From Time Immemorial: The Origins of the Arab-Jewish Conflict over Palestine by Joan Peters

This monumental and fascinating book, the product of seven years of original research, will forever change the terms of the debate about the conflicting claims of the Arabs and the Jews in the Middle East.

The weight of the comprehensive evidence found and brilliantly analyzed by historian and journalist Joan Peters answers many crucial questions, among them: Why are the Arab refugees from Israel seen in a different light from all the other, far more numerous peoples who were displaced after World War II? Why, indeed, are they seen differently from the Jewish refugees who were forced, in 1948 and after, to leave the Arab countries to find a haven in Israel? Who, in fact, are the Arabs who were living within the borders of present-day Israel, and where did they come from?

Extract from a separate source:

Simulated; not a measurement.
{"film": "amorphous In–Ga–Zn oxide (In:Ga:Zn = 1:4:1)", "defect": "one added H", "series": "Added H atoms in amorphous In–Ga–Zn oxide (In:Ga:Zn = 1:4:1), from site to site", "method": "Plane-wave PAW DFT in our DFT code, at the one k-point (¼, ¼, ¼) and at the film's own fixed lattice. r²SCAN found the structures, with the middle of a smooth cutoff at 330 eV in the searches and then at 540 eV. HSE06, DD-PBE0 and HISS are single points at those structures, at 510 eV. DD-PBE0 has 1/ε∞ = 0.294 of exact exchange, by the film's calculated ε∞, and HISS is a double range-separated hybrid. An even number of electrons was relaxed without spin, and then tested for a lower magnetic state in r²SCAN, but in the hybrids only at saddles with a narrow gap. \"HSE06, relaxed\" is no single point, but has each structure converged again in HSE06. At each charge DFT relaxed starting structures about the site, and for a full shell that stayed there a learned potential proposed more. The lowest form at the site was taken, which needn't be the lowest in the cell. Where hops were searched, it then settled, step by step, into any lower minimum that it reaches, with its electrons kept, over less than 0.2 eV or before any hop, and values are for the settled form unless they say otherwise. H was searched throughout one sphere, of radius 3.5 Å about an O, so its forms lie at different places. At +1 it's a hydroxyl. At −1 it was searched as H⁻ on metal, and separately as a hydroxyl beside two electrons that metals trap, and a level takes the lower of those in each method unless it says otherwise. That second search mostly began by drawing two metals together as the O between them made way. It had no learned potential, hops or settling, so how fast its form arises is unknown, and charge 0 wasn't started from it. A hop moves an O or H by over 1.5 Å to another site, or changes what an H is bonded to. It keeps any trapped electrons all the way, and in r²SCAN has a barrier back of at least 0.15 eV. Its barrier is r²SCAN's highest saddle over the start, with no zero-point energy or correction for images. Where it has several, another may be higher in a hybrid or with its zero-point energy, and so slower. Its end may fall further. A single hop may be undone, so these aren't the activation energies of diffusion. Climbing-image nudged elastic bands (NEBs) ran towards the likeliest neighbouring minima. A saddle was sought at each hump, and any that converged was relaxed down both sides, until saddles, or NEBs with no hump, joined the two ends. The lowest hops found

Joan Peters’s highly readable and moving development of the answers to these and related questions will appear startling, even to those on both sides of the argument who have considered themselves to be in command of the facts. On the basis of a definitive weight of hitherto unexamined population and other historical data, much of it buried in untouched archives, Peters demonstrates that Jews did not displace Arabs in Palestine-just the reverse: Arabs displaced Jews; that a hidden but major Arab migration and immigration took place into areas settled by Jews in pre-Israel Palestine; that a substantial number of the Arab refugees called Palestinians in reality had foreign roots; that for every Arab refugee who left Israel in 1948, there was a Jewish refugee who fled or was expelled from his Arab birthplace at the same time-today’s much discussed Sephardic majority in Israel is in fact composed mainly of these Arab-born Jewish refugees or their offspring; that Britain, the Mandatory power, winked at and even encouraged Arab immigration into Palestine between the two World Wars; that by disguising the Arab immigrants as “indigenous native Palestinian Arabs,” the British justified their restrictions on Jewish immigration and settlement, dooming masses of European Jews to destruction in the Nazi camps.

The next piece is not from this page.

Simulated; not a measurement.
{"formula": "BaCaZnP2", "space_group": "Cmc2_1", "property": "point defect", "of": {"defect": "Ba vacancy"}, "method": {"name": "HSE06 supercell at one k-point, with the atoms held where r²SCAN+rVV10 left them after a search in PBEsol, and corrected for its size", "program": "VASP 6.6.1, with our DFT code for the band gap and the permittivities, and pydefect 0.10.1 for the correction"}, "notes": ["Charges from +2 to −2 were calculated, in a supercell of 50 atoms whose images lie 10.9 Å apart. There, at one mean-value k-point, away from Γ, VASP relaxed 24 defect structures with PBEsol, and then, with r²SCAN+rVV10, the best at each charge that the defect held. A relaxation stops, often at its first step in the second functional, once it is predicted to gain under 4 meV more in the first or 8 meV in the second, and that gain is counted. One that runs out of steps may have up to 50 meV left. The size correction (after Kumagai and Oba) uses a static permittivity of 15.6 to 18.4 by axis.", "Only the nearest neighbours are listed, so longer bonds may be left out."], "caution": "Some of these results are doubtful; see the notes after them.", "structure": {"cell": {"a": 4.205, "b": 16.826, "c": 6.932}, "sites": [["Ba", "4a", 0, 0.2021, 0], ["Ca", "4a", 0, 0.0251, 0.2988], ["Zn", "4a", 0, 0.4114, 0.1404], ["P", "4a", 0, 0.1563, 0.5543], ["P", "4a", 0, 0.446, 0.5078]], "relaxed_in": "r²SCAN+rVV10", "starting_structure": "a calculated one from the Open Quantum Materials Database"}, "values": {"host_band_gap_eV": 1.19, "stable_charges": [2, -2], "further_charges_may_be_stable": true, "transition_levels": [{"charges": "+2/-2", "above_valence_band_eV": 0.16, "below_conduction_band_eV": 1.04}]}, "ground_state": {"method": "r²SCAN+rVV10", "program": "our DFT code", "energy_above_hull_meV_per_atom": 0, "magnetic_order": "none"}, "notes_on_the_results": {"notes": ["VASP then ran HSE06 on five of the defect's structures and on the perfect cell, with the atoms held. Those are the states that were stable in r²SCAN or might become so, and the hybrid hasn't tested any other charge. The valence-band top is the perfect cell's highest level, moved by r²SCAN's step from its k-point to the true top, and the gap of 1.2 eV is HSE06's by our DFT code.", "As the Fermi level rises through the gap, the defect's charge goes from +2 to −2. (+2/−2) lies 0.16 eV above the valence-band top and 1.04 eV below the conduction-band bottom. It takes more than one electron at once (negative U), and there the charge +1 lies 0.55 eV higher, 0 lies 0.18 eV higher and −1 lies 0.05 eV higher by a hydrogen-like estimate.", "Counting from the valence-band top, the study from r²SCAN+rVV10's energies, in the same gap, has (+2/−1) at 0.11 eV; (−1/−2) shallow, about 0.11 eV from the valence-band top by a hydrogen-like model.", "At a charge of −2, its 5 nearest P (at first 3.18 to 3.26 Å away) move about 0.05 Å outwards, its nearest Ca (at first 3.63 Å away) moves about 0.3 Å inwards, and its 3 nearest Zn (at first 3.65 to 3.78 Å away) move about 0.05 Å inwards. At a charge of +2, one P atom nearby moves 2.8 Å, into the empty site, and then has 2 P at 2.27 Å.", "In HSE06 some of the charge is in a band at a charge of −1, so that state is left out.", "At a charge of 0 or above, the vacancy's holes can bond the anions around it in many ways. So further starting structures brought those anions together, or moved one towards the empty site. The most promising new structures, if any, were also relaxed in r²SCAN+rVV10, and count where it finds them clearly lower. A still lower one isn't ruled out. That near the valence-band top, and at so high a charge, (+2/−2) may not lie in the gap at all, given the error of the correction for the cell's size.", "These further numbers aren't settled. A state at a charge of −1 isn't counted, since some of the charge is in a band. If it is counted, then by HSE06's own states, at +2, +1, 0, −1 and −2, (+2/−1) lies 0.12 eV above the valence-band top, and (−1/−2) lies 0.26 eV above the valence-band top. The energy of so spread a hole depends on the cell. At its one k-point, the perfect crystal's highest filled level lies 0.11 eV below the valence-band top, and the hole gains up to 0.11 eV by exchange with itself.", "A charge of −1 came out stable in r²SCAN, and here its energy is only an estimate, so the level that skips it may be false.", "The remaining notes are on the crystal's structure and ground state.", "At its size, the gap in r²SCAN+rVV10 is typically 20 to 40% too narrow, by our tests, and can be under half the real one."], "on_the_method": {"known_error": "This sort of defect wasn't checked systematically, but donors' levels deeper than 0.1 eV were 0.3 eV from measured ones on average, and anion vacancies' 0.5 eV."}}, "run_times": {"this_property": ["Our DFT code, r²SCAN single point, 2 runs (10 atoms): 11 s (48 k-points) and 21 s (162 k-points) on 4 vCPUs (AMD EPYC).", "Our DFT code, r²SCAN single point with band energies (10 atoms, 135 k-points, bands at 99 k-points): 15 s on 16 vCPUs (AMD EPYC).", "Our DFT code, r²SCAN single point with band energies (10 atoms, 135 k-points, bands at 8 k-points): 18 s on 4 vCPUs (AMD EPYC).", "Our DFT code, HSE06 single point (10 atoms, 80 k-points): 99 s on 16 vCPUs (AMD EPYC).", "Our DFT code, r²SCAN single point with band energies (10 atoms, 135 k-points, bands at 4 k-points): 17 s on 4 vCPUs (AMD EPYC).", "Our DFT code, r²SCAN DFPT Γ-point phonons, permittivity and Born charges with their ground state (10 atoms, 135 k-points, further k-points of its own for the field's response): 72 s on 16 vCPUs (AMD EPYC).", "pydefect, finite-size charge corrections, 22 runs: 1 to 4 s each on 4 vCPUs, summing to 48 s.", "Its runs, timed or not, include those on the perfect crystal, and the semilocal search for the defect's structures."]}}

Joan Peters also unfolds a historical record to shatter the widely held belief that Arabs and Jews harmoniously coexisted for centuries in the Arab world-the fact is that the Jews, along with other non-Muslims, were second-class citizens, oppressed in the Muslim world for more than a millennium. And this continuing prejudicial tradition of hostility underlies, as well, every Arab action toward the state of Israel.

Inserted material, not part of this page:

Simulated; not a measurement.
{"formula": "VTe", "space_group": "P4/nmm", "property": "dielectric response", "method": {"name": "r²SCAN+U+rVV10 (U = 1 eV on V) finite displacements for the vibrations and the Born charges, by forces and Berry phases, and PBEsol+U (U = 2.4 eV on V) perturbation theory for the electronic permittivity, at 0 K, in its magnetic order and averaged over that order's domains", "program": "our DFT code", "known_error": "In our tests on magnetic insulators, nearly all with a U, PBEsol's electronic permittivity on its own structures was typically 17% above the measured one (17 crystals, whose mean errors ran from 5 to 40%), and in CrN, where it stood in as it does here, both permittivities were about 35% above those of one measured film, but no tested crystal was made of layers or chains."}, "notes": ["The indices and the reflectance, at normal incidence, hold well below the gap and above the vibrations, and the polarisability is by Clausius and Mossotti's relation. A single permittivity is a mean over directions, and the single index and the reflectance follow from the mean electronic permittivity. The principal indices are listed lowest first, and the birefringence is their spread.", "Tensors have x along a and y in the plane of a and b.", "The listed frequencies are harmonic, at Γ and transverse, with each degenerate set given once. Stability away from Γ wasn't calculated.", "The static permittivity is for a cell that keeps its shape, so it leaves out any part from a piezoelectric strain.", "The values leave out spin–orbit coupling.", "The remaining notes are on the crystal's structure and ground state.", "r²SCAN+rVV10 can choose the wrong magnetic order, or give one to a crystal that really has none."], "caution": "Some of these results are doubtful; see the notes after them.", "values": {"static_permittivity": 14.6, "electronic_permittivity": 14.2, "ionic_permittivity": 0.41, "refractive_index": 3.76, "principal_refractive_indices": [2.793, 3.522, 4.717], "birefringence": 1.923, "reflectance_below_the_gap": 0.336, "electronic_polarisability_Å3_per_formula_unit": 11.1, "static_permittivity_tensor": [[7.88, 0, 0], [0, 13.5, 0], [0, 0, 22.3]], "electronic_permittivity_tensor": [[7.8, 0, 0], [0, 12.4, 0], [0, 0, 22.2]], "born_charges_e": [{"site": "V", "mean": 0.67, "tensor": [[0.37, 0.3, 0], [0.36, 1.34, 0], [0, 0, 0.29]]}, {"site": "Te", "mean": -0.67, "tensor": [[-0.37, 0, -0.18], [0, -1.34, 0], [-0.26, 0, -0.29]]}], "infrared_active_frequencies_cm-1": [79, 134, 199, 199, 208, 226, 259], "permittivity_that_each_adds": [0.0, 0.0, 0.02, 0.23, 0.13, 0.01, 0.02], "other_optical_frequencies_cm-1": [83, 258], "highest_polar_longitudinal_frequency_cm-1": 260}, "structure": {"origin_choice": 2, "cell": {"a": 3.893, "c": 6.714}, "sites": [["V", "2a", 0.75, 0.25, 0], ["Te", "2c", 0.25, 0.25, 0.2773]], "relaxed_in": "r²SCAN+rVV10", "starting_structure": "a calculated one from the Alexandria database"}, "ground_state": {"method": "r²SCAN+rVV10", "program": "our DFT code", "energy_above_hull_meV_per_atom": 307, "magnetic_order": "antiferromagnetic"}, "repeats": [{"of": "the dielectric response", "report": ["The electronic permittivity wasn't repeated. The repeat of the ions' part gave nothing. In r²SCAN+U+rVV10 the least direct gap is only 0.68 eV, and under 1 eV VASP's response needs more k-points than we give it time for.", "The Born charges weren't repeated either, so only the lowest and highest transverse frequencies count as repeated.", "VASP calculated the vibrations at Γ from displacements in r²SCAN+U+rVV10, for the crystal as our DFT code relaxed it, in its magnetic order and averaged over that order's domains.", "Optical vibrations at Γ in cm⁻¹, each with the element that has the largest share of its kinetic energy: 79 (87% Te), 81 (90% Te), 134 (98% Te), 198 (70% V), 199 (75% V), 212 (97% V), 221 (87% V), 253 (90% V), 257 (72% V). In a polar crystal these are the transverse frequencies."]}], "notes_on_the_results": {"notes": ["In r²SCAN+rVV10 the gap is under 0.3 eV, so the crystal was relaxed again in r²SCAN+U+rVV10, with a U of 1 eV on V. These results are for that crystal, and the structure that is given is the one from which it began. The new cell is 12.6% larger, with the space group Aem2, and its gap on the k-mesh is 0.61 eV. Any axes, sites and symmetries in these results are that group's.", "Perturbation theory here doesn't take r²SCAN with spin, so the electronic permittivity is PBEsol+U's, on the same structure. HSE06 gave no electronic permittivity. The response to a field didn't converge with the k-points of our usual mesh, and no finer one was run. So PBEsol stood in for HSE06, with a U of 2.4 eV on V. In our tests PBEsol+U's value was 8 to 34% above HSE06's in seven magnets, and 81% in one with a narrow gap, so it doesn't compare well with another crystal's in HSE06.", "Light that passes straight through the layers has indices of 2.793 and 3.522, which differ by 0.729.", "For a field straight across the layers the static permittivity is 22.3. Of the 0.41 that the ions add to the mean permittivity, 0.23 comes from the vibration at 199 cm⁻¹ (kinetic energy 77% V and 23% Te) and 0.13 from that at 208 cm⁻¹ (95% V). The polar vibrations' mean frequency, weighted by what each adds and taken over inverse squares, is 204 cm⁻¹.", "The lowest optical vibration's kinetic energy is 88% Te and 12% V, and the highest one's 72% V and 28% Te.", "In r²SCAN+U+rVV10 the crystal relaxed again into space group Aem2, with a volume 13% larger than the given structure's. So the given structure's own values may differ.", "With so narrow a gap the electronic permittivity can be far off.", "A comparison in PBEsol, with a U of 2.4 eV on V, without dispersion forces, on the crystal relaxed again, gave no result. In PBEsol+U the crystal has no gap, so it screens a steady field completely. That relaxation, and any run in PBEsol with phonons or Berry phases, count in this record's times, but not in its values.", "The remaining notes are on the crystal's structure and ground state.", "The crystal's relaxation began in space group Pmmn with 4 atoms in the primitive cell, and ended within 0.03 Å of the higher symmetry of space group P4/nmm.", "The crystal lies 307 meV per atom above another structure of this formula, in space group P6_3/mmc.", "In its magnetic order, a distortion strains the crystal by up to 0.7%, which is averaged out in the structure that is given.", "Calculated moments can open a gap as narrow as this crystal's in one that is really a metal, as r²SCAN's do in TaSe₂, though a real gap may also be wider."]}, "run_times": {"this_property": ["Our DFT code, r²SCAN+U+rVV10 single point, 6 runs (8 atoms, spin-polarised): from 11 s (36 k-points, light settings) to 26 s (45 k-points) on 4 vCPUs (AMD EPYC), summing to 96 s.", "Our DFT code, r²SCAN+U+rVV10 single point (8 atoms, 256 k-points, spin-polarised): 20 s on 16 vCPUs (AMD EPYC).", "Our DFT code, r²SCAN+U+rVV10 search for the lowest filling of the orbitals, 2 runs (8 atoms, 16 k-points, spin-polarised, light settings): 15 to 17 s each on 4 vCPUs (AMD EPYC).", "Our DFT code, r²SCAN+U+rVV10 relaxation, 4 runs (8 atoms, spin-polarised): from 17 s (90 k-points, 7 steps) to 31 s (90 k-points, 9 steps) on 16 vCPUs (AMD EPYC), summing to 1.7 min.", "Our DFT code, r²SCAN+U+rVV10 single point with band energies, 2 runs (8 atoms, 180 k-points, spin-polarised): 17 s (bands at 10 k-points) and 42 s (bands at 181 k-points) on 16 vCPUs (AMD EPYC).", "Our DFT code, r²SCAN+U+rVV10 finite-difference Γ-point phonons with their ground state (8 atoms, 168 k-points, spin-polarised): 25 min on 16 vCPUs (AMD EPYC).", "Our DFT code, r²SCAN+U+rVV10 single point with Berry-phase polarisation, 13 runs (8 atoms, 7×7×7 k-mesh, spin-polarised): 2.3 to 4.5 min each on 16 vCPUs (AMD EPYC), summing to 51 min.", "Our DFT code, HSE06 single point (8 atoms, 32 k-points, spin-polarised): 20 min on 16 vCPUs (AMD EPYC).", "Our DFT code, HSE06 DFPT permittivity and Born charges with their ground state (8 atoms, 32 k-points, spin-polarised): 2.4 h on 32 vCPUs (AMD EPYC).", "Our DFT code, PBEsol+U single point, 13 runs (8 atoms, spin-polarised): from 6 s (32 k-points, light settings) to 30 s (168 k-points) on 4 vCPUs (AMD EPYC), summing to 3.4 min.", "Our DFT code, PBEsol+U search for the lowest filling of the orbitals, 3 runs (8 atoms, 16 k-points, spin-polarised, light settings): 9 to 20 s each on 4 vCPUs (AMD EPYC), summing to 40 s.", "Our DFT code, PBEsol+U single point with band energies, 3 runs (8 atoms, spin-polarised): from 19 s (432 k-points, bands at 30 k-points) to 31 s (168 k-points, bands at 181 k-points) on 16 vCPUs (AMD EPYC), summing to 75 s.", "Our DFT code, PBEsol+U single point with band energies, 2 runs (8 atoms, spin-polarised): 22 s (432 k-points, bands at 18 k-points) and 33 s (168 k-points, bands at 14 k-points) on 4 vCPUs (AMD EPYC).", "Our DFT code, PBEsol+U DFPT permittivity and Born charges with their ground state (8 atoms, 168 k-points, 384-point k-mesh for the field's response in a reduced basis, 960-point k-mesh for the sum of the electric susceptibility, spin-polarised): 6.3 min on 16 vCPUs (AMD EPYC).", "Our DFT code, PBEsol+U relaxation, 3 runs (8 atoms, spin-polarised): from 28 s (432 k-points, 4 steps) to 40 s (180 k-points, 6 steps) on 16 vCPUs (AMD EPYC), summing to 1.8 min.", "Together these used 105 vCPU-hours."]}}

In addition to her pioneering archival researches, Joan Peters has frequently traveled in the Middle East, conducting numerous interviews and gathering the personal observations of the first-rate reporter she is. The result is a book that has already had a major impact on policy discussions of one of the most vital and intractable of the world’s problems, shrouded until now in a fog of misinformation and ignorance.